Applications of electroplating

Gold electroplating is common in jewelry because gold is not corrosive. Using this property, the contacts points of expansion boards (in computers) are electroplated with gold.

Also, many of the conducting paths on printed circuits (integrated circuits) are electroplated.

Electroplating is used to apply a layer of tin to aluminum wire. This is because exposed aluminum surface oxidizes very quickly making it a poor conductor of electricity. Today some electrical feeders are aluminum with a tin plating and it is growing because aluminum is more cost effective than copper.

The write heads on your hard drive are typically electroplated. This allows the generated magnetic fields to be fairly uniform.

Chrome Plating: Chrome is actually Chromium (atomic #24) and oddly enough, not the element which is electroplated in shiny cars and motorcycles. This is usually a thicker layer of nickel (electroplated) with a very thin layer of chromium to give the piece a bluer hue.
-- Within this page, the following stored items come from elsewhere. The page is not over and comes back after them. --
Calculated properties

Mo2TiS3Se3 (P3m1), on the lattice of Hf2TiS3Se3 by r2SCAN+rVV10 -> lowest optical phonon at the zone centre (negative if imaginary) -85.72 cm⁻¹
HfTi2Sb (#123) by optB88-vdW -> lowest optical phonon at the zone centre (negative if imaginary) 110.9 cm⁻¹
Mn3LiS4F2 (#164) by PBEsol+SOC -> density of states within about 0.2 eV of the Fermi level 0.383 states/eV per atom, largest spin moment on one atom 4.144 μB, largest orbital moment on one atom, in size 0.002 μB
AlGaNAs (#160), at the lattice parameters of GaAlNP by DFT-r2SCAN -> density of states within about 0.2 eV of the Fermi level 0.095 states/eV per atom
ZnCd4Se5 (#119) by N12 -> mean electron effective mass 0.07 m_e
CuMn3Au8 (#12) by SevenNet-0 (machine-learned potential) -> volume 16.6 Å³/atom
AlIn3P2Sb2 (#25) by vdW-DF-C09 -> volume 28.8 Å³/atom
Al3In2N5 (#166), +2% [11-20] uniaxial strain by DFT-r2SCAN -> energy relative to the unstrained cell 4.296 meV/atom, uniaxial stress, positive in tension 6.976 GPa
ThGa2 (P6/mmm); r2SCAN (remark: metallic, and in good metals electrons carry most of the heat); bulk over shear modulus: 1.49; longitudinal sound speed: 4.54 km/s; transverse sound speed: 2.70 km/s; mean sound speed: 2.99 km/s; Debye temperature: 317 K; minimum lattice thermal conductivity: 0.70 W/(m K)
chalcopyrite-ordered Ga2SbAs; r2SCAN+rVV10 shifted to the HSE06 gap; theoretical onset above band gap: 0.10 eV; onset of direct absorption at 10 per μm: 2.27 eV; direct absorption at 589 nm: 6.4 per μm; efficiency of an ideal solar cell 0.5 μm thick by direct absorption: 28.8 %
ThNi (Pnma); r2SCAN; states at Fermi level with spin-orbit coupling: 0.80 per eV per atom
CuCr5S8 (F-43m); r2SCAN with spin–orbit coupling; spin magnetisation: 0.71 T
TiTaNbRh (P4mm); r2SCAN; unscreened plasma energy of free electrons: 4.99 eV; least unscreened plasma energy over polarisations: 3.72 eV; lowest plasmon: 12.90 eV; plasmonic quality −ε1/ε2 at 633 nm: 0.32; sunlight absorbed by an opaque piece: 35 %; daylight through a 10 nm film: 22 %
TlZnPO4 (P2_1); r2SCAN; mean electron effective mass: 0.75 m_e
RbK2MoO4 (Fmm2); r2SCAN+U; hole mass (along a): 9.1 m_e; hole mass (along c): 10 m_e; hole mass (along b): 42 m_e
CaMg3In9 (C2/m); r2SCAN; nearest neighbours (Mg–In): 2.98 Å; nearest neighbours (In–In): 3.07 Å; nearest neighbours (Ca–In): 3.59 Å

However, chrome is used to coat steel parts inside the engine (camshaft, crankshaft, ball bearings, etc.) to reduce wear and enhance lubrication.
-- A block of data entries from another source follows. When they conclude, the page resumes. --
Computed values

At the r²SCAN level, a (100)-oriented surface of CHf2Si (Pmn21, #31) (6.4 Å slab) shows an E_vac − EF of 4.1 eV.

At the PBE level, a neutral Hf vacancy in HfZrTiN3 (Imm2) (30-atom cell) shows an electronic density of states near the Fermi level (within about 0.4 eV) of 0.292 states/eV per atom.

At the LDA level, a (11-20)-oriented surface of Cl2CsI (R-3m, #166) (6.0 Å slab) shows a calculated VBM–CBM gap of 2.2 eV.

According to PBE, a (11-20)-oriented surface of CaLi4MgSi2 (R3m, #160) (4.5 Å slab) (remark: doubtful: it includes the strain energy of another functional's geometry) has a surface formation energy of 0.7 J m⁻².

DFT results

Ag2AsK (space group #129); r²SCAN (remark: without LO-TO splitting); highest zone-center phonon frequency: 230 cm⁻¹
KHfSe2 (space group P63/mmc); r2SCAN, from the Fermi surface; mean plasma frequency: 3.71 eV
RuIrBe2 (space group Fm-3m); isotropic Eliashberg theory in PBEsol; superconducting temperature by isotropic Eliashberg theory: 4.1 K
InMgN (space group #129); r2SCAN+rVV10; density: 4.74 g/cm³; cohesive energy: 3.61 eV/atom; states at Fermi level: 0.124 per eV per atom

Zinc is often electroplated on nuts and bolts to prevent corrosion.

You usually call the container holding your soup a "tin can". However, it is a steel can electroplated with tin.

Electroplating is being used on plastics now. For example, in the automotive industry they are able to take plastic parts, electroplate them, and then they were able to have plastic trims that were nickel/chrome plated on the vehicles, which allowed them to have the look they wanted to achieve while still achieving good aerodynamic shape. Source: http://www.azom.com/details.asp?ArticleID=525

Electromagnetism

Consider the image taken from a bubble chamber (see image in the discussion board). Particle accelerators get subatomic particles moving at near light speed and then let them smash into each other in a bubble chamber. Why are some tracks straight, some slightly curved, and others spirals?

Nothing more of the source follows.